Expedia also said "South Carolina has received millions of tax dollars" from Expedia since 2001.

Travelscape had entered contracts with 354 South Carolina hotels from 2001 to 2006, in which the hotels agreed to accept rates discounted from the rates offered the general public for online reservations. Travelscape then added various fees, according to court filings.

In its arguments before the South Carolina Supreme Court, Expedia had argued it did not actually "furnish" the hotel rooms, as is defined in that state's law. The court rejected that argument.

About 44 states have already banded together to push the Streamlined Sales and Use Tax Agreement, which allows the taxing of online sales regardless of the company's physical location So, it makes sense that states -- some of which are teetering near financial disaster -- are also pursuing the tax revenue on their own, Policastro said.

But forcing online businesses to comply with every local tax code could prove an impossible task for smaller companies, Daniels said.
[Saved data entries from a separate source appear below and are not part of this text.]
NaCl-type stannous selenide
functional: DFT (LDA)
longitudinal speed of sound in a polycrystal: 4.069 km/s
transverse speed of sound in a polycrystal: 2.272 km/s
elastic Debye temperature: 252.7 K
experiment: SnSe (Pnma): longitudinal speed of sound 2730 m/s (ultrasonic pulse echo), transverse speed of sound 1250 m/s (ultrasonic pulse echo); SnSe (orthorhombic distorted rock salt, Pnma): Debye temperature 188 K (300 K)

CoNiSi2 (space group Pmm2, #25)
functional: DFT (LDA)
volume: 10.8 Å³ per atom

ferberite (ferrous tungstate), +1.6% uniaxial deformation along [001]
functional: DFT-PBE
lattice constant a: 4.702 Å
lattice constant b: 5.713 Å
lattice constant c: 5.070 Å
density: 7.404 g/cm³
mean distance to the nearest neighbour: 1.911 Å
shortest distance from O to its first shell of neighbours: 1.828 Å
experiment: FeWO4 (P2/c): a = 4.742, b = 5.716, c = 4.971 Å (single crystal, 300 K, single-crystal XRD, on the paper's own axes); unstrained FeWO4 (ferberite, P2/c): density 7.51 g/cm³

NbP (space group I41md), -3% uniaxial strain along [110]
functional: DFT-PBEsol
lowest optical phonon at the zone centre (negative if imaginary): 187.1 cm⁻¹

rock-salt TiN (space group Fm-3m)
functional: revTPSS
density of states within about 0.2 eV of the Fermi level: 0.411 states/eV per atom
mean Fermi velocity: 7.246 10⁵ m/s

Li3Pt (space group Fm-3m, #225)
functional: PET-MAD-S 1.6 (machine-learned potential)
volume: 13.7 Å³ per atom

cadmium monosulfide (space group P63mc, #186)
functional: PET-MAD-S 1.6 (machine-learned potential)
volume: 25.4 Å³ per atom
experiment: CdS (F-43m): volume 24.81 Å³/atom (diffraction)

AgAlAs2P2 (space group C2, #5)
functional: DFT-PBEsol
shortest distance from Al to its first shell of neighbours: 2.407 Å
longest distance from Al to its first shell of neighbours: 2.541 Å

CoV2RuO6 (space group R3, #146), -1% (0001) biaxial strain
functional: DFT (LDA)
density of states within about 0.2 eV of the Fermi level: 0.602 states/eV per atom
spin polarisation near the Fermi level: 78.68 %
largest spin moment on one atom: 1.276 μB

InSbSe3 (space group R3m, #160)
functional: PBEsol+D3(BJ)
computed band gap: 0.23 eV
experiment: InSbSe3 (α, orthorhombic): band gap 1.1 eV

Si7Ge3Sn4 (space group Imm2, #44), +1.5% uniaxial deformation along [010]
functional: GFN1-xTB (tight binding)
energy relative to the unstrained cell: 1.300 meV/atom
uniaxial stress, positive in tension: 1.038 GPa

In2Ga6Te3Se5 (space group P3m1), +2.4% shear strain between [1-100] and [0001]
functional: r2SCAN+D3(BJ)
mean distance to the nearest neighbour: 2.531 Å
shortest distance from In to its first shell of neighbours: 2.624 Å
longest distance from In to its first shell of neighbours: 2.781 Å

HfTiO2 (space group P-6)
functional: DFT-PBEsol
density of states within about 0.4 eV of the Fermi level: 0.159 states/eV per atom

zinc tin trioxide (space group R32, #155)
functional: DFT-PBEsol
density: 6.739 g/cm³
mean distance to the nearest neighbour: 2.033 Å
lattice constant a: 5.278 Å
lattice constant c: 14.22 Å
mean distance from the Zn site to its 6 nearest neighbours: 2.148 Å

GeSi2N4 (space group Pm), at 10 GPa
functional: DFT-PBEsol
lattice constant a: 7.632 Å
lattice constant b: 2.930 Å
lattice constant c: 7.660 Å
density: 4.125 g/cm³
mean distance to the nearest neighbour: 1.733 Å

Zr2CoCu (space group Pm, #6)
functional: SevenNet-l3i5 (machine-learned potential)
energy of formation: -0.24 eV per atom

"The problem is, if you are an Internet company, do you know how many employees it takes to keep up with every city and state tax law? The costs are substantial," he said.

Only the biggest players, such as Expedia, Orbitz and hotels.com, are likely to be able to survive in that environment, Daniels added.

"This is not a pro-business decision," he said, "unless you are a travel agent in the state of South Carolina."